Consensus | Actual | Previous | |
---|---|---|---|
Month over Month | 0.3% | 0.3% | 0.3% |
Year over Year | 7.6% | 7.6% | 7.6% |
Highlights
The monthly change in the flash HICP was similarly unrevised at also 0.3 percent but the yearly rate was trimmed a tick to 8.0 percent. This was 0.7 percentage points below its final April reading but still fully 6.0 percentage points above the ECB's target.
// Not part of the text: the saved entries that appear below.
Computed values

## CdMg2S2O [#8]
r2SCAN results
remark: doubtful
static dielectric constant: 8.0

## TaW2Mo intermetallic [#71]
PET-OMAD-S (machine-learned potential) results
enthalpy of formation: -0.10 eV/atom

## TaAu intermetallic [#63]
r2SCAN+rVV10 results
volume per atom: 17.2 A^3/atom

## Sc2InAlN4 (scandium indium aluminum nitride) [#156], at 12 gigapascals
HSE06 results
calculated minimum direct band gap: 2.304 eV

## V4WOs intermetallic [#65]
PBEsol results
remark: without LO-TO splitting
top zone-centre optical mode: 345 cm⁻¹

## AsB3O6 [#5]
PET-OMAD-S (machine-learned potential) results
B0: 56 GPa

## Sc3Ru2Cd intermetallic [#123]
rSCAN results
remark: doubtful
average DOS within approximately ±0.2 eV of the Fermi level: 0.630 states/eV per atom

## HfZr4 intermetallic [#71]
PBEsol results
B0: 102 GPa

DFT results

K5Cl3Br2 in C2/m, #12
functional: PBE
remark: without LO-TO splitting
highest phonon wavenumber at q = 0 (without LO–TO splitting): 147 cm-1

Sn2S3Se in Cm, #8, 2D slab, 2-layer slab
functional: PBEsol+D3(BJ)
remark: doubtful
ionisation energy: 6.15 eV

Hf6CN5 in C2/m
functional: SCAN
electronic density of states near the Fermi level (within about 0.4 eV): 0.255 states/eV per atom

AlGa2N3 in Fmm2, #42, 2D slab, layer count 1
functional: PBEsol0
ionisation energy: 6.51 eV

ScTaO4(100) surface in Cmmm, #65, slab thickness = 13.3 Å
functional: PBEsol
ionisation energy: 6.76 eV

GeSi2N4 in P2_1/m, #11, neutral Si vacancy (V_Si) (site 2 of 2), calculated in a cell of 28 atoms
functional: PBE
mean outward relaxation of the nearest neighbours around the defect: 0.109 Å
max. displacement of host atoms: 0.158 Å

hexagonal WN(11-20) surface in P-6m2, #187, slab thickness = 4.3 Å
functional: PBE
remark: doubtful: it includes the strain energy of another functional's geometry
surface energy σ: 1.88 J/m^2

InSb3Te6 in Pm, #6
functional: PET-OMAD-S+D3(BJ) (machine-learned potential)
bulk modulus: 49 GPa

rocksalt ZrN(001) surface, slab thickness = 20.5 Å
functional: PBEsol
mean nearest-neighbour distance: 2.238 Å
film thickness (nucleus to nucleus): 18.27 Å
shortest nearest-neighbor distance: 2.133 Å

GeBi2Te4 in R-3m, #166
functional: LDA
computed largest eigenvalue gap in the neighborhood of the Fermi level: 0.451 eV
computed HOMO-LUMO energy gap ΔE_HL: 0.451 eV
observed: band gap 0.2 eV (0 K)

corundum-type Ti2O3(0001) surface, slab thickness = 9.3 Å
functional: SevenNet-0 (machine-learned potential)
surface energy σ: 1.12 J/m^2

WCu in P4/mmm, #123
functional: PBE
lattice parameter along the a axis: 2.646 Å
c-axis length: 4.029 Å
mass per unit volume: 14.57 g/cm3
mean nearest-neighbour distance: 2.646 Å
shortest nearest-neighbor distance: 2.646 Å

W3MoSi8 in P2/m, #10, neutral W vacancy (V_W) (site 1 of 2), 24-atom supercell, referenced to the pure elements
functional: LDA
remark: doubtful: it includes the strain energy of another functional's geometry
formation energy: 3.55 eV

GaAlS3 in Cc
functional: PW91
orientationally averaged effective hole mass (harmonic average): 1.433 m₀

ZrSeTe in P3m1, #156, 2D slab, 3-layer slab
functional: r²SCAN+D3(BJ)
work function Φ: 4.98 eV

Ga2CO in P3m1, (11-20) surface, 6.6 Å film
functional: PBEsol
work function Φ: 5.19 eV

D022 TiAl3(100) surface in I4/mmm, #139, slab thickness = 7.6 Å
functional: PBEsol
mean nearest-neighbour distance: 2.701 Å
film thickness (nucleus to nucleus): 5.822 Å
shortest nearest-neighbor distance: 2.685 Å

CsCl-type LiAg(110) surface in Pm-3m, #221, slab thickness = 11.2 Å
functional: PBE
surface energy σ: 0.61 J/m^2

Ni2AsI(11-20) surface in P-6m2, #187, slab thickness = 5.6 Å
functional: LDA
electronic density of states near the Fermi level (within about 0.2 eV): 0.617 states/eV per atom

Ag, slab model of the (111) surface, about 9 Å thick, with copper in place of the outermost silver
functional: r2SCAN
computed band gap E_g: 0.00 eV

In2PAs in R3m, (11-20) surface, 10.7 Å film
functional: PBEsol+D3
remark: doubtful: it includes the strain energy of another functional's geometry
surface energy σ: 0.74 J/m^2

TiNbRu2 in P4/mmm, #123
functional: PBEsol
mean atomic volume: 14.7 Å3/atom

HfTiSi2(010) surface in Pmc2_1, #26, slab thickness = 5.1 Å
functional: PBEsol
surface energy σ: 2.57 J/m^2

Sb4S4BrI3 in Pm, #6
functional: LDA
computed largest eigenvalue gap in the neighborhood of the Fermi level: 1.363 eV
computed HOMO-LUMO energy gap ΔE_HL: 1.363 eV

Li3Ag3Sn2 in Pmmm, #47, Au atom occupying a Li lattice site (Au_Li) (next to 6 Ag, 2 Li and 4 Sn), on 1 of 12 sublattice sites
functional: PBE
electronic density of states near the Fermi level (within about 0.4 eV): 0.295 states/eV per atom

α-SnO in P4/nmm, under +1.2% of biaxial strain in the (001) plane
functional: r²SCAN+rVV10
electronic density of states near the Fermi level (within about 0.4 eV): 0.020 states/eV per atom

rocksalt CaS in Fm-3m, #225
functional: PBE
computed largest eigenvalue gap in the neighborhood of the Fermi level: 2.292 eV
computed HOMO-LUMO energy gap ΔE_HL: 2.292 eV
observed: band gap 4.41 eV

Ge2SeTe(010) surface in Cm, #8, slab thickness = 10.1 Å
functional: HSE06
computed direct band gap: 1.419 eV

MgZn5O6 in P3m1, neutral O vacancy (site 1 of 6), 36-atom cell
functional: HSE06@PBE
computed largest eigenvalue gap in the neighborhood of the Fermi level: 1.550 eV
computed HOMO-LUMO energy gap ΔE_HL: 1.550 eV

tetragonal LaC2 in I4/mmm, (001) surface, 19.6 Å film
functional: PBE+D3(BJ)
remark: doubtful: it includes the strain energy of another functional's geometry
surface energy σ: 1.05 J/m^2

B2 NiMn in Pm-3m, (110) surface, 8.1 Å film
functional: PBEsol
electronic density of states near the Fermi level (within about 0.2 eV): 0.675 states/eV per atom
spin polarization near the Fermi level: -13.80 %
max. atomic spin moment m_s: 3.561 μB

NaCl-type RbBr(110) surface, slab thickness = 7.4 Å
functional: PBE
surface energy σ: 0.20 J/m^2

DFT results

Fe3NiSi4 (space group R3), neutral V_Ni, 32-atom host supercell by DFT (LDA) => density of electronic states g(E) within roughly 0.4 eV on either side of the Fermi level 0.601 states/eV per atom, spin polarization near E_F -34.17 %, net spin magnetic moment per cell 7.887 μB, highest spin moment of any atom 1.267 μB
Rb2GeCl4Br2 in I4/mmm, neutral Cl vacancy, 36-atom cell, from the pure elements; MACE-MPA-0 (machine-learned potential); formation energy: 1.3 eV
Fr₂AsP₂ in Fmmm, no. 69, neutral P vacancy (V_{P}), 30-atom cell, μi = μi(pure element); PBEsol; formation energy: 1.6 eV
First-principles data

Task: estimate the r2SCAN result for a neutral interstitial H atom (H_i) in niobium(IV) carbide (P63/mmc) (36 atoms per supercell).
Answer: density of states N(E) averaged over approximately EF ± 0.4 eV 0.408 states/eV per atom

Task: estimate the GFN1-xTB (tight binding) result for a neutral S antisite on the Se site (S_Se) (site 1 of 4) in Nb1 S4 Se4 W3 (Pm) (24 atoms per supercell).
Answer: density of states N(E) averaged over approximately EF ± 0.4 eV 0.306 states/eV per atom

Q: What does r2SCAN give for a neutral Nb antisite on the Mo site (Nb_Mo) in Mo1 N2 Nb1 (Pmm2) (32 atoms per supercell)?
A: The density of states N(E) averaged over approximately EF ± 0.4 eV is 0.358 states/eV per atom.

Task: estimate the PBEsol result for a neutral Sb antisite on the Al site (Sb_Al) (next to 1 As and 3 Sb) in Al2 As1 Ga3 Sb4 (Cm) (30 atoms per supercell).
Answer: density of states N(E) averaged over approximately EF ± 0.4 eV 0.118 states/eV per atom

Q: What does PBEsol give for Au5 Cu1 Ni6 (Pmm2)?
A: The density of states N(E) averaged over approximately EF ± 0.4 eV is 1.030 states/eV per atom and the highest spin magnetic moment among all atomic sites is 0.326 μB.

Task: estimate the PBE result for In substituting for Au in Au (Im-3m) (1 in 32) (remark: doubtful).
Answer: density of states N(E) averaged over approximately EF ± 0.4 eV 0.311 states/eV per atom

Q: What does r2SCAN give for O6 Re1 Sr2 V1 (Fm-3m) (remark: doubtful)?
A: The density of states N(E) averaged over approximately EF ± 0.4 eV is 0.457 states/eV per atom, the spin polarisation near the Fermi level is -5.52 % and the highest spin magnetic moment among all atomic sites is 1.071 μB.

Q: What does r2SCAN give for a Co atom occupying a Ni lattice site (Co_Ni) in Al1 Ni2 O4 (I41/amd) (substituted fraction x = 1/8) (remark: not the ground state; doubtful)?
A: The density of states N(E) averaged over approximately EF ± 0.4 eV is 0.375 states/eV per atom and the spin polarisation near the Fermi level is 13.86 %.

First-principles data

r2SCAN+U run on low-temperature 4H-MnO₃Sr, (010) face, terminated by a half layer of Sr₂O₂ over 2 O, from the bulk band edges finished: electron affinity = 2.53 eV
r2SCAN+rVV10 run on BaP₂ (space group P2₁/c), (10-1) face, terminated by Ba over P, from the bulk band edges finished: electron affinity = 3.17 eV
r2SCAN+rVV10 run on alpha-HgI₂ (space group P4₂/nmc), (114) face, terminated by I over Hg, from the bulk band edges finished: electron affinity = 5.04 eV
DFT (r2SCAN) run on CaCu2O3 (space group Pmmn), (100) surface, ending in CaCu2O3 over CaCu2O3, from the bulk band edges finished: electron affinity = 3.45 eV
r2SCAN+rVV10 run on C8H4ClN2OTl (space group P21/c), (001) surface, ending in half a plane of H over Cl, from the bulk band edges finished: electron affinity = 3.25 eV
hybrid DFT (HSE06) run on Mg3Ta6O11 (space group P-3m1), (0001) surface, ending in Mg over Mg and 3 O, from the bulk band edges finished: electron affinity = 2.64 eV
DFT (r2SCAN) run on B₂BaMg₂O₆ (space group P-1), (001) face, terminated by a half layer of Ba over O, from the bulk band edges finished: electron affinity = -0.20 eV
r2SCAN+U run on TaMoO4 (space group Cmmm), (010) surface, ending in O over TaMoO2, from the bulk band edges finished: electron affinity = 4.23 eV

Simulation summary

DFT-r2SCAN gives the substitutional Ru-Cl pair (both on Cu sites) in copper (Cu) in Fm3̄m (108-site supercell, 3.86 Å apart, on lattice sites 3.57 Å apart, sharing 4 host neighbours) a change in the relaxation volume on pairing of 0.2 Å³, a largest displacement of a host atom of 0.11 Å, a Bader charge of Ru of -0.28 e, a shortest Ru-Cu distance of 2.55 Å, a displacement of Ru off the lattice site of 0.03 Å and a Bader charge of Cl of -0.60 e.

Computed values

HgZn4Se4Te in R3m by MACE-MPA-0+D3(BJ) (machine-learned potential) → compression modulus 54 GPa
Cu3Au-type Ir₃Zr by r2SCAN → compression modulus 291 GPa
K₂O₂Sr in No. 164 by MACE-MPA-0 (machine-learned potential) → compression modulus 13 GPa
CScTeY in No. 186, lattice fixed to that of YScCSe by PBEsol → compression modulus 149 GPa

May's deceleration in the annual CPI rate was largely attributable to non-regulated energy where inflation fell from 26.6 percent to 20.3 percent. Other negative effects came from processed food (13.2 percent after 14.0 percent), transport services (5.6 percent after 6.0 percent) and non-energy industrial goods (5.0 percent after 5.3 percent). The main upward pressure came from unprocessed food (8.8 percent after 8.4 percent) and housing services (3.5 percent after 3.2 percent). Consequently, core inflation dipped from 6.2 percent to a downwardly revised to 6.0 percent.
Even so, underlying inflation remains sticky and far too high for the ECB. More generally, today's update puts the Italian ECDI at 12 but only due to strong prices. At minus 3, the ECDI-P shows that real economic activity is struggling to keep up with market expectations.
Market Consensus Before Announcement
Definition
Description
Italy like other EMU countries has both a national CPI and a harmonized index of consumer prices (HICP). Components and weights within the national CPI vary from other countries, reflecting national idiosyncrasies. The core CPI, which excludes fresh food, is usually the preferred indicator of short-term inflation pressures.
Inflation is an increase in the overall prices of goods and services. The relationship between inflation and interest rates is the key to understanding how indicators such as the CPI influence the markets - and your investments. As the rate of inflation changes and as expectations on inflation change, the markets adjust interest rates. The effect ripples across stocks, bonds, commodities, and your portfolio, often in a dramatic fashion.
By tracking inflation, whether high or low, rising or falling, investors can anticipate how different types of investments will perform. Over the long run, the bond market will rally (fall) when increases in the CPI are small (large). The equity market rallies with the bond market because low inflation promises low interest rates and is good for profits.